Several people close to Trump and Romney spoke with CNN, recounting how Romney almost became Trump's secretary of state nominee. Following the election, Romney called to offer his congratulations, and Trump brought up the idea of him being part of his Cabinet. As their conversations continued, Trump reportedly was "pleasantly surprised" with how well the two got along. Top Trump advisers Kellyanne Conway and Steve Bannon were vocal in their belief that Romney's previous comments were unforgivable, but incoming chief of staff Reince Priebus and Vice President-elect Mike Pence suggested a public apology from Romney would smooth things over.

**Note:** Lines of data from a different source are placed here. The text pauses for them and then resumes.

First-principles data

* Mg₂O₈V₃ (C2/m): r2SCAN+U electron density of states mass 4.0 m_e, effective density of conduction states at 300 K 2e+20 per cm³, distance to the next conduction band of its spin 0.38 eV, hole mass 5.6 m_e, hole density of states mass 5.7 m_e, effective density of valence states at 300 K 3.4e+20 per cm³
* Pt₃Ta (P2₁/m): r2SCAN resistivity times mean free path along worst axis 45.6 ×10⁻¹⁶ Ω m²
* Fe₂GaTi₃ (P4/mmm): r2SCAN interband ε2 (0.5 eV) 55, interband ε2 (0.75 eV) 43, interband ε2 (1 eV) 27, interband ε2 (1.25 eV) 27, interband ε2 (1.5 eV) 30, interband ε2 (2 eV) 24
* Ag2AuZn7 (Cm): r2SCAN states at the Fermi level per eV per atom of its element (Ag 4d) 0.035, states at the Fermi level per eV per atom of its element (Au 5d) 0.048, states at the Fermi level per eV per atom of its element (Zn 3d) 0.005
* Au₈Ga₂Sc (C2/m): r2SCAN unscreened plasma energy of free electrons 4.05 eV, least unscreened plasma energy over polarisations 3.29 eV, lowest plasmon 10.81 eV, plasmonic quality −ε1/ε2 at 633 nm 0.38, sunlight absorbed by an opaque piece 33 %, daylight through a 10 nm film 17 %
* Br₆MnSnSr (P-31c): r2SCAN + spin-orbit coupling magnetic anisotropy constant -0.035 MJ/m³, magnetic anisotropy energy -0.063 meV per magnetic atom
* Ag2CdSnSeS3 (Cm): r2SCAN+rVV10 shear modulus 12.7 GPa, Young's modulus 35.6 GPa, Poisson ratio 0.40, density 5.18 g/cm³, hydrostatic bulk modulus 57.4 GPa, universal anisotropy index 1.2
* CrPt₁₂Ti₃ (P4/mmm): r2SCAN volume 15.0 Å³ per atom
* MnPaO5 (C2/c): r2SCAN site moments (Mn) 2.28 μB
* FeMn₃ (I4/mmm): r2SCAN resistivity times mean free path along worst axis 22.0 ×10⁻¹⁶ Ω m², spin polarisation of current 8 %
* Ir₃P₂Y (C2/m): r2SCAN permittivity at 633 nm (ε1) 13, permittivity at 633 nm (ε2) 18
* SrLa4N5 (Immm): r2SCAN nearest neighbours (La–N) 2.46 Å, nearest neighbours (Sr–N) 2.67 Å
* Ir₂MoNi (Pmmn): r2SCAN mean Bader basin volume (Mo) 11.8 Å³, mean Bader basin volume (Ni) 10.2 Å³, mean Bader basin volume (Ir) 16.2 Å³
* Au₄CuGe₃Sr₂ (P-4m2): r2SCAN interband ε2 (0.5 eV) 65, interband ε2 (0.75 eV) 31, interband ε2 (1 eV) 19, interband ε2 (1.25 eV) 16, interband ε2 (1.5 eV) 15, interband ε2 (2 eV) 17
* CrRuV₂ (P4/mmm): r2SCAN unscreened plasma energy of free electrons 4.62 eV, least unscreened plasma energy over polarisations 4.13 eV, lowest plasmon 10.77 eV, sunlight absorbed by an opaque piece 39 %, daylight through a 10 nm film 9 %, width of hyperbolic range 0.00 eV
* Na3DyI6 (C2): r2SCAN+rVV10 mean electron mass 1.40 electron masses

Trump asked Romney to say, in front of the world, that he was "wrong" about Trump, CNN reports. Romney offered him praise for how he was currently conducting himself, but would not take back his past harsh statements. The two also didn't see eye to eye on Russia; Romney argued that Russian President Vladimir Putin can't be trusted or negotiated with, but believed he could balance Trump's foreign policy. Some observers believe Trump was trying to embarrass Romney, but he "never felt he was being played," a friend told CNN. Trump ultimately went with ExxonMobil CEO Rex Tillerson as his choice for secretary of state, but former Romney adviser Dan Senor told CNN that Romney doesn't regret putting himself out there. "Romney was prepared to subject himself to this process because of the country he loves and that he wants to serve," he added. "It's really that simple."